### EXERCISE:
According to the text about the DFSC, how many times a year must the DFSC meet at minimum under its establishing documentation?

### TEXT EXCERPT:
The new commissioners all serve on a per-time basis for a five year term.

The DFSC must, according to its establishing documentation, meet at least twice a year.

Following the appointment of the four members and the fact that there will only be two females amongst the commissioners, a decision has been taken to further advertise for the nomination of females for the remaining three vacancies of the commission.

Defence and Military Veterans Minister Nosiviwe Mapisa-Nqakula said the appointments were a step in the right direction “considering the amount of work ahead of the DFSC”.

The DFSC executes its mandate by conducting visits to military bases in South Africa as well as to operational bases, the border protection tasking Operation Corona is an example, and to continental deployments.

Established in 2009, the DFSC’s mandate is to, among others, conduct research and make recommendations for improvements of salaries and service benefits of members of the SANDF on an annual basis, policies in respect of service conditions and the promotion of measures and setting standards for effective implementation of policies.

Over the past nine years, the DFSC has successfully undertaken a number of projects, including proving inputs into the Defence Act amendments and the 2015 Defence Review, exercising oversight over the implementation of the recommendations of the interim DFSC and recommending Cost of Living Allowance (COLA) adjustments for members of the SANDF.

The DFSC faces a number of challenges. One of these is delinking salary from rank for members of the SANDF. “Following research and extensive benchmarking, the DFSC came to the realization that delinking rank from salary is a complex matter and may be too costly for the SANDF. Other alternatives are being explored in light of the socio-economic challenges in the country,” Mapisa-Nqakula said in 2017. Salary stagnation affects some 17% of the SANDF.

In 2017 the DFSC Pay and Service Benefits Committee (PSBC) recommended increasing salaries (but not ranks) of 8 900 affected personnel based on years of completed service and good performance.



In mid-2018 Mapisa-Nqakula said she had received 263 recommendations from the DFSC in the last financial year.

### DATA TO EXAMINE:
La,W-codoped polar orthorhombic ZrO2 (Pca2₁) with 6.25% La and 3.12% W on the cation sites, stress-free, one quasi-random Zr29La2WO64 cell / r²SCAN+rVV10 / mean Bader charge on La atoms: 2.15 e / mean Bader charge on Zr atoms: 2.69 e / mean Bader charge on W atoms: 3.13 e / mean Bader charge on O atoms: -1.33 e
antipolar Pbca ZrO2 co-doped with 6.25% La and 3.12% Ce on the cation sublattice and charge-compensated by 1.56% vacancies on the O sublattice, stress-free, one quasi-random Zr29La2CeO63 cell / r²SCAN+rVV10 / mean Bader charge on La atoms: 2.14 e / mean Bader charge on Zr atoms: 2.68 e / mean Bader charge on Ce atoms: 2.41 e / mean Bader charge on O atoms: -1.34 e
lanthanum and scandium co-doped monoclinic Hf0.5Zr0.5O2 (P21/c) on 3.12% and 3.12% of cation sites respectively, with 1.56% of O sites vacant for charge compensation, stress-free, one quasi-random Hf15Zr15LaScO63 cell / r²SCAN+rVV10 / mean Bader charge on La atoms: 2.13 e / mean Bader charge on Hf atoms: 2.72 e / mean Bader charge on Zr atoms: 2.68 e / mean Bader charge on Sc atoms: 2.13 e / mean Bader charge on O atoms: -1.35 e
La,Mo-codoped polar orthorhombic HfO2 (Pca2₁) with 12.5% La and 6.25% Mo on the cation sites, stress-free, one quasi-random Hf26La4Mo2O64 cell / r²SCAN+rVV10 / mean Bader charge on La atoms: 2.15 e / mean Bader charge on Hf atoms: 2.72 e / mean Bader charge on Mo atoms: 2.83 e / mean Bader charge on O atoms: -1.33 e
La/Ta co-doped tetragonal Hf0.5Zr0.5O2 (P42/nmc) with 6.25% La and 6.25% Ta on the cation sites, clamped to the polar phase's (001) plane at 0% biaxial strain, in its own lowest orientation, one quasi-random Hf14Zr14La2Ta2O64 cell / r²SCAN+rVV10 (remark: the tetragonal cell is distorted, and is tetragonal only on average) / mean Bader charge on La atoms: 2.16 e / mean Bader charge on Hf atoms: 2.73 e / mean Bader charge on Zr atoms: 2.69 e / mean Bader charge on Ta atoms: 3.01 e / mean Bader charge on O atoms: -1.35 e
antipolar orthorhombic (Pbca) ZrO2 with La on 6.25% of the cation sites and compensating vacancies on 1.56% of the O sites, with the dopants filling adjacent cation planes in turn, normal to the polar phase's b axis, stress-free, Zr30La2O63 cell / r²SCAN+rVV10 / mean Bader charge on La atoms: 2.14 e / mean Bader charge on Zr atoms: 2.68 e / mean Bader charge on O atoms: -1.35 e
La/W co-doped tetragonal HfO2 (P42/nmc) with 12.5% La and 6.25% W on the cation sites, stress-free, one quasi-random Hf26La4W2O64 cell / r²SCAN+rVV10 (remark: the tetragonal cell is distorted, and is tetragonal only on average) / mean Bader charge on La atoms: 2.16 e / mean Bader charge on Hf atoms: 2.73 e / mean Bader charge on W atoms: 3.12 e / mean Bader charge on O atoms: -1.34 e
La-doped monoclinic Hf0.5Zr0.5O2 (P21/c) with La on 6.25% of cation sites and charge-compensating vacancies on 1.56% of O sites, clamped to the polar phase's (001) plane at +1% biaxial strain, in its own lowest orientation, one quasi-random Hf15Zr15La2O63 cell / r²SCAN+rVV10 / mean Bader charge on La atoms: 2.14 e / mean Bader charge on Hf atoms: 2.72 e / mean Bader charge on Zr atoms: 2.68 e / mean Bader charge on O atoms: -1.35 e
antipolar orthorhombic (Pbca) ZrO2 with La on 12.5% of the cation sites, Ce on 6.25% of the cation sites and compensating vacancies on 3.12% of the O sites, stress-free, one quasi-random Zr26La4Ce2O62 cell / r²SCAN+rVV10 (remark: the antipolar phase is strongly distorted) / mean Bader charge on La atoms: 2.15 e / mean Bader charge on Zr atoms: 2.68 e / mean Bader charge on Ce atoms: 2.40 e / mean Bader charge on O atoms: -1.34 e
polar orthorhombic Hf0.5Zr0.5O2 whose cation sites are 3.12% La and 3.12% Al, with 1.56% of the O sites vacant to compensate, stress-free, one quasi-random Hf15Zr15LaAlO63 cell / r²SCAN+rVV10 / mean Bader charge on La atoms: 2.12 e / mean Bader charge on Hf atoms: 2.72 e / mean Bader charge on Zr atoms: 2.69 e / mean Bader charge on Al atoms: 2.59 e / mean Bader charge on O atoms: -1.36 e
ZrO2 in the polar orthorhombic Pca2_1 structure with La replacing 6.25% of the cations and O vacancies on 1.56% (compensating) and 1.56% (uncompensated) of the O sites, stress-free, one quasi-random Zr30La2O62 cell / r²SCAN+rVV10 / mean Bader charge on La atoms: 2.05 e / mean Bader charge on Zr atoms: 2.65 e / mean Bader charge on O atoms: -1.35 e
ZrO2 in the monoclinic P21/c phase, La substituting on 3.12% of cation sites and Cl on 1.56% of anion sites, stress-free, one quasi-random Zr31LaO63Cl cell / r²SCAN+rVV10 / mean Bader charge on La atoms: 2.13 e / mean Bader charge on Zr atoms: 2.68 e / mean Bader charge on O atoms: -1.34 e / mean Bader charge on Cl atoms: -0.71 e
tetragonal (P42/nmc) Hf0.5Zr0.5O2 with La on 3.12% of the cation sites, Ga on 3.12% of the cation sites and compensating vacancies on 1.56% of the O sites, stress-free, one quasi-random Hf15Zr15LaGaO63 cell / r²SCAN+rVV10 / mean Bader charge on La atoms: 2.15 e / mean Bader charge on Hf atoms: 2.74 e / mean Bader charge on Zr atoms: 2.69 e / mean Bader charge on Ga atoms: 2.00 e / mean Bader charge on O atoms: -1.36 e
La,Ta-codoped polar orthorhombic ZrO2 (Pca2₁) with 3.12% La and 3.12% Ta on the cation sites, stress-free, one quasi-random Zr30LaTaO64 cell / r²SCAN+rVV10 / mean Bader charge on La atoms: 2.15 e / mean Bader charge on Zr atoms: 2.69 e / mean Bader charge on Ta atoms: 3.03 e / mean Bader charge on O atoms: -1.34 e
tetragonal (P42/nmc) ZrO2 with La on 6.25% of the cation sites and compensating vacancies on 1.56% of the O sites, stress-free, one quasi-random Zr30La2O63 cell / r²SCAN+rVV10 / mean Bader charge on La atoms: 2.15 e / mean Bader charge on Zr atoms: 2.69 e / mean Bader charge on O atoms: -1.35 e
La-doped monoclinic HfO2 (P21/c) with La on 18.8% of cation sites and charge-compensating vacancies on 4.69% of O sites, stress-free, one quasi-random Hf26La6O61 cell / r²SCAN+rVV10 / mean Bader charge on La atoms: 2.14 e / mean Bader charge on Hf atoms: 2.70 e / mean Bader charge on O atoms: -1.36 e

{"formula": "TiMnSiO5(011) surface", "sg": "P-1, #2", "xc": "r²SCAN+U", "surface energy σ [J m⁻²]": 1.07}
{"formula": "NbHfBa2O6(111) surface", "sg": "Fm-3m, #225", "xc": "r²SCAN+rVV10", "surface energy σ [J m⁻²]": 1.84}
{"formula": "KZr2Ni2BiSb2", "sg": "P3m1", "xc": "r²SCAN", "average sound velocity v_m [km/s]": 2.44, "fastest elastic wave speed in any crystal direction [km/s]": 4.45, "minimum acoustic velocity v_min over all propagation directions [km/s]": 1.88, "acoustic impedance Z (polycrystal) [MRayl]": 25.8, "Cahill minimum thermal conductivity κ_min at 300 K [W/m-K]": 0.52}
{"formula": "Mo3LiN4", "sg": "P63/mmc, #194", "xc": "r²SCAN", "B_0 [GPa]": 239}
{"formula": "Li2Ti3Pd2AuAl3", "sg": "Imm2", "xc": "B3LYP", "computed E_gap [eV]": 1.42}
{"formula": "Mg2CdO3", "sg": "P-3m1", "xc": "Boltzmann equation in r²SCAN", "off-diagonal share of κ_lat at 300 K with the r2SCAN meta-GGA [%]": 4.00, "r2SCAN Boltzmann-transport lattice thermal conductivity anisotropy (highest/lowest direction) at 300 K": 1.46, "smallest principal value of the lattice thermal conductivity tensor at 300 K from the Boltzmann transport equation with r²SCAN [W/m-K]": 8.01, "average frequency-normalised phonon broadening at 300 K at the r2SCAN level [%]": 1.9, "average lattice thermal conductivity at 300 K from the Boltzmann transport equation with r2SCAN [W/m-K]": 10.45}
{"formula": "CuAu-ordered AlCuS2", "xc": "r²SCAN", "computed E_g (direct) [eV]": 1.96, "experiment": "AlCuS2 (I-42d): band gap 3.5 eV (optical absorption and thermoreflectance)"}
{"formula": "wolframite TaInO4", "sg": "P2/c, #13", "xc": "DD-r²SCANH with spin-orbit coupling", "bandgap difference (lowest direct − fundamental, DD-r2SCANH) [eV]": 0.18}
{"formula": "GeAs2", "sg": "Pnma, #62", "xc": "r²SCAN+rVV10", "B_0 [GPa]": 28}
{"formula": "ZnGeAs2", "sg": "P-42c, #112", "case": "start: HSE06", "xc": "G0W0@HSE06 with spin-orbit coupling", "G₀W₀ margin of the topological class [eV]": 0.65, "E_inv (G0W0, negative for inverted bands) [eV]": 0.65}
{"formula": "Mo2V(01-11) surface", "sg": "P-3m1, #164", "xc": "r²SCAN", "surface energy σ [J m⁻²]": 3.02}
{"formula": "CuHg2AlS4", "sg": "I-4", "xc": "r²SCAN", "B_0 [GPa]": 71}
{"formula": "LiPo4Te3", "sg": "Pm-3m, #221", "xc": "r²SCAN", "reflectivity difference ΔR between polarisations at λ = 633 nm [points]": 0}
{"formula": "Be3Au4", "sg": "Im-3m, #229", "xc": "r²SCAN", "ΔE_f [eV/atom]": -0.10}
{"formula": "NbTiO2", "sg": "R-3m, #166", "xc": "r²SCAN+U", "B_0 [GPa]": 235}
{"formula": "CaGeO3", "sg": "R-3, #148", "xc": "r²SCAN", "average volume per atom [Å^3/atom]": 11.6, "experiment": "CaGeO3 (Pnma): volume 10.32 Å³/atom (diffraction)"}
{"formula": "wurtzite BeS(21-30) surface", "sg": "P63mc, #186", "xc": "r²SCAN+rVV10", "surface energy σ [J m⁻²]": 0.81}
{"formula": "Ir4VNb2TaGe4", "sg": "Pmm2, #25", "xc": "r²SCAN", "ΔE_f [eV/atom]": -0.67}
{"formula": "V3Nb2Ge", "sg": "P63/mmc, #194", "xc": "r²SCAN", "average volume per atom [Å^3/atom]": 15.0}
{"formula": "MnCrSi4", "sg": "P6222, #180", "xc": "r²SCAN", "B_0 [GPa]": 194}
{"formula": "Ta3Sn4HfS8", "sg": "P63/mmc, #194", "xc": "r²SCAN+rVV10", "average volume per atom [Å^3/atom]": 21.1}
{"formula": "OsRe2", "sg": "P63/mmc, #194", "xc": "r²SCAN, intrinsic part, bands filled at 300 K", "σ_SH (r2SCAN) [ħ/e S/cm]": -38, "collinear spin Hall conductivity from r2SCAN with spins parallel to the spin current [ħ/e S/cm]": 56}
{"formula": "CuTlO2", "sg": "Cmcm, #63", "xc": "r²SCAN+U", "net spin moment [Bohr magnetons per atom]": 0.00}
{"formula": "BaY2ZnTe5", "sg": "I4/mcm", "xc": "r²SCAN", "ΔE_f [eV/atom]": -1.42}
{"formula": "Co2NiCaO6", "sg": "R-3, #148", "xc": "r²SCAN+rVV10", "mass per unit volume [g/cm^3]": 4.71, "E_compound − E_competing phases [meV/atom]": 13, "cohesive energy of the solid [eV/atom]": 5.15}
{"formula": "Ca2P", "sg": "R-3m, #166", "xc": "r²SCAN", "average volume per atom [Å^3/atom]": 33.9}
{"formula": "SrNb2N4", "sg": "P21/c", "xc": "HSE06", "ΔE_f [eV/atom]": -1.07}
{"formula": "Na2InHf2O2N3", "sg": "R-3m", "xc": "HSE06", "average volume per atom [Å^3/atom]": 12.5}
{"formula": "NbInS2", "sg": "P-6m2, #187", "xc": "r²SCAN", "B_0 [GPa]": 57}
{"formula": "Tl3Ti(AsO4)3", "sg": "P213", "xc": "HSE06", "computed E_gap [eV]": 3.41}
{"formula": "BiAl3In2Sb4", "sg": "R3m, #160", "xc": "HSE06+D3", "net spin moment [Bohr magnetons per atom]": 0.00}
{"formula": "MoNaO2", "sg": "P-1, #2", "case": "temperature: 900, bands: hse06, carriers: electrons, doping: 19", "xc": "strained cells' levels (r²SCAN, without spin-orbit coupling)", "electron DP constant [eV]": 1.3}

### SOLVED PROBLEM:
At least twice a year.